Originally my thought was to finish out my schooling by getting my doctorate.  I really think I applied to Doctoral schools out of fear (yes, I know that sounds strange.)  I was/am scared of job hunting,moving, and living in a new (more expensive) place by myself.  Yet, I have this gut feeling that more schooling is not what I am suppose to do.  I’m not ready to take that final step in my career because I’m still not sure what path I’m on.  I’m making a decision now (which at least gives me a year to prepare for what happens next.)

So, as of May 2013, I’m a free agent.  It’s kind of a refreshing feeling.  I find it’s not as scary as it once was (like finishing college.)  I have experiences behind me that will help guide where I go.  I also know, I’m not going to plan (at least not yet.)  It would be so easy for me to say that in June, I’ll move to Colorado or out west somewhere.  I’ll hopefully find a good job that would allow me to snowboard in the winter, hike during the summer, and continue cooking all year. (that’s a plan/dream.)

But as I’ve learned, planning can only get you so far.  Living in the moment and learning all I can now before I tackle my next adventure.  I really like the word adventure- it’s excitement, learning, and exploration all rolled in to one.

On a different note, I’ll be away from the computer most of the weekend.  I’m attempting to get more involved with the Garden house on campus (which I will tell you about later- it’s this whole awesome thing that I wish I would have had when I was in college.)  At any rate, I’m taking six of them up to a sustainability conference in Wisconsin (with a couple farm/co-op stops along the way.)  I couldn’t think of a better way to spend the weekend.

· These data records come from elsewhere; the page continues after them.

an N vacancy near the interface of Si3N4 on the polar faces of Al0.25Ga0.75N, 4.0 Å into the amorphous Si3N4 from interface 2, the N face, (000-1), of Al0.25Ga0.75N against Si3N4, at a site bonded to 3 Si; r2SCAN (remark: one site in one model; a metastable level in HSE06; the defect moves or rebonds away from this site; the same calculation in HSE06 missed its lab check); defect transition level (0/-1) above EV of Al0.25Ga0.75N: 2.20 eV
gas-phase dissociation AlH(vinyl)⁻ → Al(vinyl) + H⁻; ωB97M-V//ωB97X-D3(BJ) (remark: not checked against measurements); D(0 K): 2.19 eV
amorphous InGaZnO4, Ga atom (neighbours O at 1.89, 1.97, 1.98 and 2.04 Å; H at 1.57 Å; nearest metal Zn at 2.67 Å; 1.57 Å from the defect) at interstitial H (charge -1; as H on metal; nearest metals Ga at 1.6 Å, In at 2.5 Å, In at 2.8 Å, In at 3.1 Å and Ga at 3.2 Å); r2SCAN (remark: such values missed their lab check; a learned potential made the glass; usually not the lowest form at this charge); ⁷¹Ga quadrupolar coupling constant C_Q: -27.6 MHz; ηQ: 0.55
cyclo-C(CHCH2)CHCHCHCHCH adsorption structure on Ru(0001); r2SCAN+rVV10//rev-vdW-DF2 (remark: the same calculation in rev-vdW-DF2 missed its lab check on binding energies); adsorption Gibbs free energy ΔG_ads(T, p) at T = 200 °C and p = 10 Pa, harmonic approximation: -2.87 eV; adsorption Gibbs free energy ΔG_ads(T, p) at T = 300 °C and p = 10 Pa, harmonic approximation: -2.56 eV; adsorption Gibbs free energy ΔG_ads(T, p) at T = 400 °C and p = 10 Pa, harmonic approximation: -2.24 eV
gaseous CH3CH(CH3)CH2CH(CH3)CH3, 10 Pa in N2 carrier gas at 100 Pa; unimolecular rate theory on PBE0-D3(BJ) (remark: the same calculation in ωB97M-V missed its lab check on main-group rates); log k upper limit (base 10, k in s⁻¹) for total one-step unimolecular decomposition at 100 °C: -26.8; log k upper limit (base 10, k in s⁻¹) for total one-step unimolecular decomposition at 200 °C: -16.6; log k upper limit (base 10, k in s⁻¹) for total one-step unimolecular decomposition at 300 °C: -10.0; log k upper limit (base 10, k in s⁻¹) for total one-step unimolecular decomposition at 400 °C: -5.3; T at which k_uni,max = 0.01 s⁻¹ (upper bound, all one-step unimolecular decomposition channels): 495 °C
amorphous In-Ga-Zn oxide (In:Ga:Zn = 2:3:1), O atom (neighbours Ga at 1.87 Å (which has 4 O), Ga at 1.96 Å (4 O), In at 2.18 Å (5 O); 2.03 Å from the defect) at an O vacancy holding one H (charge +1; as H on metal; the missing O was bonded to 1 In, 2 Ga and 1 Zn; nearest metals Ga at 2.0 Å, Ga at 2.2 Å, Zn at 2.2 Å, In at 2.6 Å and Ga at 2.9 Å); LAK ΔSCF on r2SCAN geometries (remark: not checked against measurements; a learned potential made the glass; includes a lasting rearrangement of the glass; without the cell's charged background, about 0.2 eV higher per unit of positive charge); O 1s core-level binding energy shift relative to the O average in the defect-free film: 0.69 eV
RhO(hfac) adsorbed on Rh(111), hfac: hexafluoroacetylacetonate; RPBE//rev-vdW-DF2 (remark: the same calculation in rev-vdW-DF2 missed its lab check); E_form (ref. Rh(s), H2O(g), CH4(g), HF(g), H2(g)): 13.43 eV
BaNi2Ge2 (I4/mmm), r2SCAN structure; PBEsol; areal ballistic conductance for transport normal to the (001) plane: 0.286 ×10¹⁵ S/m²; areal ballistic conductance for transport normal to the (100) plane: 0.660 ×10¹⁵ S/m²; areal ballistic conductance for transport normal to the (110) plane: 0.619 ×10¹⁵ S/m²; areal ballistic conductance for transport normal to the (101) plane: 0.657 ×10¹⁵ S/m²; areal ballistic conductance for transport normal to the (111) plane: 0.621 ×10¹⁵ S/m²
amorphous SiO2 bearing 4.1 silicon-bound CH3 groups per square nanometer, C atom (in a molecule with no bond to the surface; bonded to H, 2 C and Hf; one of 8 alike) of intact adsorbed Hf(MeCp)2Me(OMe), adsorbate coverage of 0.69 per nm²; HSE06 ΔSCF on r2SCAN+rVV10 geometries (remark: its lab check passed, but had no case like this; one small patch, and a learned potential made the glass); C 1s core ionization energy (relative to the vacuum level of the surface with no adsorbate, calibrated using one experimental peak): 288.91 eV
SrTiO3 crystallized in a perovskite lattice, (110) film clamped to the lattice of SrRuO3, space group Cc, pseudocubic axes a ≤ b, single domain at 0 K and fixed strain; PBEsol (remark: the same calculation in r2SCAN+rVV10 missed its lab check; functionals disagree on how polar it is; seems to include a switch that may be irreversible; the cell is polar, so this may be a frozen ferroelectric's response; r2SCAN+rVV10 missed a lab check of how strain shifts anatase's soft mode; omits the quantum motion that keeps real SrTiO3 non-polar); induced OOP polarization at 1 MV/cm (dielectrically softer sense): 43.67 μC cm⁻²; energy-storage density W at 1 MV/cm normal to the film in the softer sense: 4.20 J/cm³
gaseous FeBr(CO)3, name: bromotricarbonyliron; B2GP-PLYP-D3(BJ)//ωB97X-D3(BJ) (remark: not checked against measurements; spin-contaminated); vertical detachment energy of the anion: 2.58 eV
Y3Ge4 (Cmcm, orthorhombic), r2SCAN-relaxed structure, a < b < c; r2SCAN+SOC + Boltzmann transport with a constant relaxation time (remark: the same calculation in r2SCAN missed its lab check on Hall coefficients for a constant mean free path); normal Hall coefficient at 295 K (low field along a, negative for n-type conduction): 7.17 ×10⁻¹⁰ m³/C; ordinary low-field Hall coefficient RH for B ∥ b at 295 K (negative for electrons): 12.0 ×10⁻¹⁰ m³/C; low-field ordinary RH (295 K, H ∥ c): 10.3 ×10⁻¹⁰ m³/C; ordinary Hall effect (OHE) coefficient averaged over orientations at 295 K (weak field, negative for electrons): 9.81 ×10⁻¹⁰ m³/C
m-phase HfO2 (P21/c) with a tin content of 25% of all cations, cell and ions relaxed to zero stress, single Hf24Sn8O64 SQS cell; HSE06; mean static dielectric constant at fixed strain: 18.2; lowest principal static dielectric constant at constant strain: 14.1; second-largest principal static permittivity at constant strain: 18.2; ε_max^S (static, largest principal value): 22.3
Al(CH3)Cl2 on Al-terminated Al3Ta(110); detailed balance with unit sticking on rev-vdW-DF2 (remark: this method missed its lab check on binding energies); common logarithm of the desorption rate coefficient k_des in s⁻¹ at 200 °C: -3.6; common logarithm of the desorption rate coefficient k_des in s⁻¹ at 300 °C: 0.0; common logarithm of the desorption rate coefficient k_des in s⁻¹ at 400 °C: 2.5
PtBa (P63/mmc, hexagonal), r2SCAN-optimized geometry; LAK + Boltzmann transport with a constant mean free path (remark: not checked against measurements); orbital magnetoresistance with the field perpendicular to the current (three-axis average, field × mean free path = 100 T nm): 3.3 %; orbital magnetoresistance with the field perpendicular to the current (three-axis average, field × mean free path = 1000 T nm): 82 %; longitudinal orbital MR ratio [ρ(B) − ρ(0)]/ρ(0) at Bℓ = 100 T nm, three-axis mean: 1.4 %; longitudinal orbital MR ratio [ρ(B) − ρ(0)]/ρ(0) at Bℓ = 1000 T nm, three-axis mean: 24 %
Ag impurity in the Σ17 (410)/[001] symmetrical tilt grain boundary of fcc Cu, solute concentration at the boundary of 1 atom/0.79 nm²; r2SCAN (remark: only its sign was checked against measurements); change in ideal work of separation per segregant atom, Rice-Wang thermodynamic model, segregant remaining at its as-fractured site (negative if embrittling): 0.15 eV; W_sep(segregated) − W_sep(clean), as-cleaved solute position: 0.03 J/m²
gaseous FeI(CO)2, name: dicarbonyliodoiron; ωB97X-D3(BJ); E_ZPE: 0.419 eV; lowest vibrational frequency in the harmonic approximation: 40 cm-1; highest vibrational frequency in the harmonic approximation: 2218 cm-1
gaseous LuOF, name: fluorooxolutetium; binary-encounter-Bethe (BEB) theory on Hartree-Fock orbitals with an ωB97M-V threshold (remark: not checked against measurements; Hartree-Fock's electronic state may differ from DFT's); peak electron-impact TICS: 7.56 Å²; electron energy at the peak of the ionisation cross section: 96 eV
a-SiCN:H with 39 at.% H (modeled as Si36N22C28H54), reaction Si-N + CH3OH → Si-OCH3 + H-N of one molecule with one Si-N bond, attack on Si with 2 N and 2 C neighbours at one 1.77 Å bond selected for a low-lying transition state, the departing N having 1 H and 2 Si neighbours at 116° and 118° to the bond; r2SCAN on r2SCAN+rVV10 geometries (remark: barely checked against measurements; the glass is a bond-switching model; probably about 0.2 eV too low, to judge by coupled cluster on molecules; the attacked bond doesn't fully break); ETS (vs. free gas + empty glass): 0.68 eV; Ea (from the molecule's lowest state next to the bond): 0.94 eV
magnesium-doped Hf0.5Zr0.5O2 in the polar Pca2_1 phase, Mg on 6.25% of cation sites with compensating V_O on 3.12% of O sites, cell and ions relaxed to zero stress, single Hf15Zr15Mg2O62 SQS cell; HSE06 on r2SCAN+rVV10 geometries (remark: not checked against measurements); computed band gap Eg (counting any defect levels): 5.4 eV
α-AlF3(01-12) with one extra AlF3 formula unit, reaction Al* + 3 F* + Ga(NMe2)3(g) → AlF2(NMe2)(g) + GaF(NMe2)2(g) at the added Al atom (originally bonded to 5 F), 1.92 nm² supercell; rev-vdW-DF2//r2SCAN+rVV10 (remark: r2SCAN+rVV10 missed its lab check on which materials etch); overall reaction energy per atom removed: 3.00 eV
the reaction CH3OH* → CH2OH* + H* on Si-terminated TaSi2(10-12); harmonic transition-state theory on rev-vdW-DF2 (remark: this method missed its lab check on barriers); log₁₀ of the forward rate constant kf (s⁻¹) at 200 °C: 0.3; log₁₀ of the forward rate constant kf (s⁻¹) at 300 °C: 2.5; log₁₀ of the forward rate constant kf (s⁻¹) at 400 °C: 4.0; log10 of the reverse rate coefficient in s⁻¹ per surface site at 300 °C, for unit coverages of the reacting species: -0.2; common logarithm of the reaction probability per molecule striking the surface from the gas at 300 °C: -9.2
diamond cubic silicon, vacancy-assisted diffusion of substitutional aluminum on silicon sites, path: the lowest for long-range travel, charge 0; PBEsol; migration barrier Em: 1.43 eV
oxygen-vacancy–hydrogen complex near the interface of an amorphous HfO2 film on amorphous InGa3Zn2O8, in the amorphous HfO2, 0.1 Å away from interface 2; HSE06 (remark: one site in one model; the defect moves or rebonds away from this site; a lower structure may be missing; the passivant doesn't stay bonded at the defect; a nearby site is lower; a lower state of another sort isn't counted; not checked against measurements); Eb (positive if bound) vs. interstitial H 3.8 Å into amorphous HfO2, EF at the valence band maximum of amorphous InGa3Zn2O8: -0.87 eV; Eb (positive if bound) vs. interstitial H 3.8 Å into amorphous HfO2, EF at mid-gap of amorphous InGa3Zn2O8: -0.87 eV; Eb (positive if bound) vs. interstitial H 3.8 Å into amorphous HfO2, EF at the conduction band minimum of amorphous InGa3Zn2O8: -0.87 eV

Since I knew my students would enjoy it, I packed homemade hummus, pita, larabars, and this bread.  I like to travel with plenty of delicious food :)    This bread came out of a “oh crap, I have pumpkin puree I need to use” moment.  I love the earthy addition of the nut oil/oatmeal add and the dark flavor the maple syrup brings to the bread.  Delicious!

Have a great weekend!

Pumpkin Oat Bread
Author: 
Prep time: 
Cook time: 
Total time: 
Serves: 8-10
 
Ingredients
  • ¾ cup old-fashioned oats
  • 1 cup whole wheat pastry flour
  • 1 teaspoon baking soda
  • ½ teaspoon salt
  • ½ teaspoon nutmeg
  • ½ teaspoon ginger
  • 1 teaspoon cinnamon
  • ½ cup crushed pecans or walnuts
  • 1 cup pumpkin puree
  • ¾ cup maple syrup
  • ⅓ cup pecan or walnut oil
  • 2 eggs
  • oatmeal and nuts to top
Instructions
  1. Preheat oven to 350˚and generously butter/oil a 8 or 9" loaf pan.
  2. In a food processor, pulse oats until almost flour- I still like little pieces of oats left. Pour into a large bowl and add wheat flour,spices, baking soda, and nuts.
  3. In a separate bowl, whisk together pumpkin puree, maple syrup, oil, and two eggs. I like to extra nuttiness the nut oil adds but you can also use melted butter or coconut oil. Pour into dry ingredients. Stir until just combined (don't over stir!)
  4. Pour into prepared pan and sprinkle with oats and nuts. Bake for 50-60 minutes. Top should spring back lightly and when a knife is entered, it should come out clean. Let cool and slice!